The final touch is added with a public health message like ‘Wash your hands after visiting the toilet’, and ‘Wash your hands before eating.’ But the activity isn’t just about learning about good public health practices, or encouraging them to think about recycling and waste management.
Photo: Jane Beesley
"The stress from the earthquake is long lasting," explains artist Sanchez Martinez Evains. "The trauma is in their, and our, heads and hearts. This activity offers a distraction. This kind of programme keeps us all going. It stops us from thinking about what happened…it’s an escape and it’s helping them, and us, to recover, to restart our lives, to enjoy ourselves and have some fun."
Photo: Jane Beesley
"There are no or few psychologists in Haiti. Adults are more resilient, it’s the children that need to find a way to express themselves…a place to escape to and they can come here and be children again," explains Tamara Bruna, a Public Health Community Mobiliser.
Photo: Jane Beesley
"We have learnt about washing hands, painting, drawing and making houses," 11-year-old Melissa Mervilus tells us. " When we go home we encourage others to wash their hands. It’s a lot of fun here. There are others wanting to come and join us."
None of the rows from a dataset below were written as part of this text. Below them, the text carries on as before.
Ge3La2Mg3Zn3 [P-62m] by ML-r2SCAN meta-GGA => elastic modulus c12 35 GPa
AgCuPdTm3Y3 [P-6] by ML-r2SCAN meta-GGA => elastic modulus c12 50 GPa
NaZr2TiF11 [C2/m] by ML-r2SCAN+U => elastic modulus c12 35 GPa
Ti9Mo4S [P63/mmc] by ML-r2SCAN meta-GGA => elastic modulus c12 127 GPa
CaFe [R-3m] by ML-r2SCAN+rVV10 => elastic modulus c12 27 GPa
Ag6Cu4F24O3Pd2 [Pnna] by ML-r2SCAN meta-GGA => elastic modulus c12 53 GPa
Au3PS4 [Pmn21] by ML-r2SCAN+rVV10 => elastic modulus c12 29 GPa
Au3Mg5 [P4/mmm] by ML-r2SCAN meta-GGA => elastic modulus c12 65 GPa
CuGe2LaPd [P4/nmm] by ML-r2SCAN meta-GGA => elastic modulus c12 57 GPa
B4HfLaPt4 [P4mm] by ML-r2SCAN meta-GGA => elastic modulus c12 157 GPa
Sr3Pd2As4 [C2/m] by ML-r2SCAN+rVV10 => elastic modulus c12 45 GPa
CrLuO4 [I4122] by ML-r2SCAN+U => elastic modulus c12 67 GPa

Values estimated by a neural network for known or invented materials.

At the ML-DFT (r2SCAN) level, Ca2PdZn3Al4 in P-4m2, No. 115 shows a smallest intraband plasma frequency of 5.23 eV.

At the ML-DFT (r2SCAN) level, Y2Ge7 in P-3m1 shows a (ρλ)_max (worst transport axis) of 36.8 ×10⁻¹⁶ Ω m².

At the ML-DFT (r2SCAN) level, Ir4SnNb3 in R-3m shows a reflectance at 650 nm of 53.4 %.

According to ML-r2SCAN+rVV10, TmIrTe in F-43m has an elastic tensor component C44 of 57.8 GPa.

At the ML-DFT (r2SCAN) level, Ca2Sc2MnZn18Rh in Pmm2 shows a bulk/shear modulus ratio of 1.99.

At the ML-DFT (r2SCAN) level, Mn4N3 in Pm-3m, No. 221 shows a μ_0M_s of 0.004 T.

At the ML-r2SCAN shifted to the HSE06 gap level, K2BC3N3 in Fdd2, No. 43 shows a direct absorption onset at α = 1 μm⁻¹ of 3.28 eV.

According to ML-r2SCAN+rVV10, GaAsSe3S in P1 has a vibrational contribution to the free energy at 100 K of 26.2 meV atom⁻¹.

Values estimated by a neural network for known or invented materials (not first-principles results).

According to ML-r2SCAN with spin–orbit coupling, K4Ca3TbH13 (space group C2) has a k-linear conduction-band spin-splitting coefficient of 0.0906 eV Å. According to ML-r2SCAN with spin–orbit coupling, trigonal Sr2BeAsP (space group P312) has a k-linear conduction-band spin-splitting coefficient of 0.0746 eV Å. According to ML-r2SCAN with spin–orbit coupling, monoclinic C10H18MgN4O8 (space group C2/m) has a k-linear conduction-band spin-splitting coefficient of 0.0000 eV Å. According to ML-r2SCAN with spin–orbit coupling, monoclinic Ba3Se4I2 (space group C2/c) has a k-linear conduction-band spin-splitting coefficient of 0.0000 eV Å. According to ML-r2SCAN with spin–orbit coupling, RbGaO3 (space group P21/c) has a k-linear conduction-band spin-splitting coefficient of 0.0000 eV Å. At the ML-r2SCAN with spin–orbit coupling level, monoclinic potassium barium fluoride (KBa3F7) (space group C2/m) shows a k-linear conduction-band spin-splitting coefficient of 0.0000 eV Å. According to ML-r2SCAN with spin–orbit coupling, orthorhombic InSH (space group Cmcm) has a k-linear conduction-band spin-splitting coefficient of 0.0000 eV Å. At the ML-r2SCAN with spin–orbit coupling level, hexagonal In2(AsF4)F (space group P-62c) shows a k-linear conduction-band spin-splitting coefficient of 0.0272 eV Å. According to ML-r2SCAN with spin–orbit coupling, triclinic C18H36Hf8O8S2 (space group P-1) has a k-linear conduction-band spin-splitting coefficient of 0.0000 eV Å. At the ML-r2SCAN with spin–orbit coupling level, RaBr2 (space group Fm-3m) shows a k-linear conduction-band spin-splitting coefficient of 0.0000 eV Å. According to ML-r2SCAN with spin–orbit coupling, Fr2KIrCl6 (space group Fm-3m) has a k-linear conduction-band spin-splitting coefficient of 0.0000 eV Å. At the ML-r2SCAN with spin–orbit coupling level, monoclinic rubidium cesium silver bromide (RbCsAgBr3) (space group P21/m) shows a k-linear conduction-band spin-splitting coefficient of 0.0000 eV Å.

# Estimates from a network trained on simulations for possibly hypothetical materials

Calculations on Ti₃AlPt₈ [C2/m] with ML-r2SCAN yield a λ at the reflectance dip of 567 nm.
Calculations on TiMo₅ [Cmmm] with ML-r2SCAN yield a λ at the reflectance dip of 412 nm.
With ML-r2SCAN, we obtain for Cr₃Pd₁₃Ru₂₁Rh₃ [Cmmm] a λ at the reflectance dip of 443 nm.
Calculations on LaZrS₂ [R-3m] with ML-r²SCAN+rVV10 yield a λ at the reflectance dip of 414 nm.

Q: What does an ML model of a dielectric-dependent hybrid with spin–orbit coupling give for β-Al0.25In0.25Ga1.5O3/β-Al0.75In0.5Ga0.75O3 on β-In0.25Ga1.75O3(010) (remark: this method failed a lab check)?
A: The hole barrier from the first layer into the second is 0.0 eV.

Q: What does ML-HSE06 with spin–orbit coupling give for the interface of Al0.9375Ga0.0625As0.625P0.375 with Al0.3125In0.6875P, (001) orientation, at the in-plane lattice constant of GaAs (remark: this method failed a lab check)?
A: The hole barrier from the first layer into the second is -0.1 eV.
formula; symmetry; functional; electron effective mass along the c axis [m₀]
Ca5Mg2Ta2V2S14; Imm2; ML-r2SCAN; 1.1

"Are you going to wash your hands now?" she adds as we talk.
Photo: Jane Beesley
Jane Maonga is an Oxfam Public Health Promoter.
"One of the things the children all have in common is that they all lost their homes in the earthquake. So it’s significant that they are making these houses…they are rebuilding houses, rebuilding their lives and in this way they have some control over their lives."
Photo: Jane Beesley
The group, mostly aged eight to12, meet for two hours every Saturday so as not to interfere with school. Oxfam runs a number of different programmes with children in several camps and now plans to include this successful pilot activity elsewhere.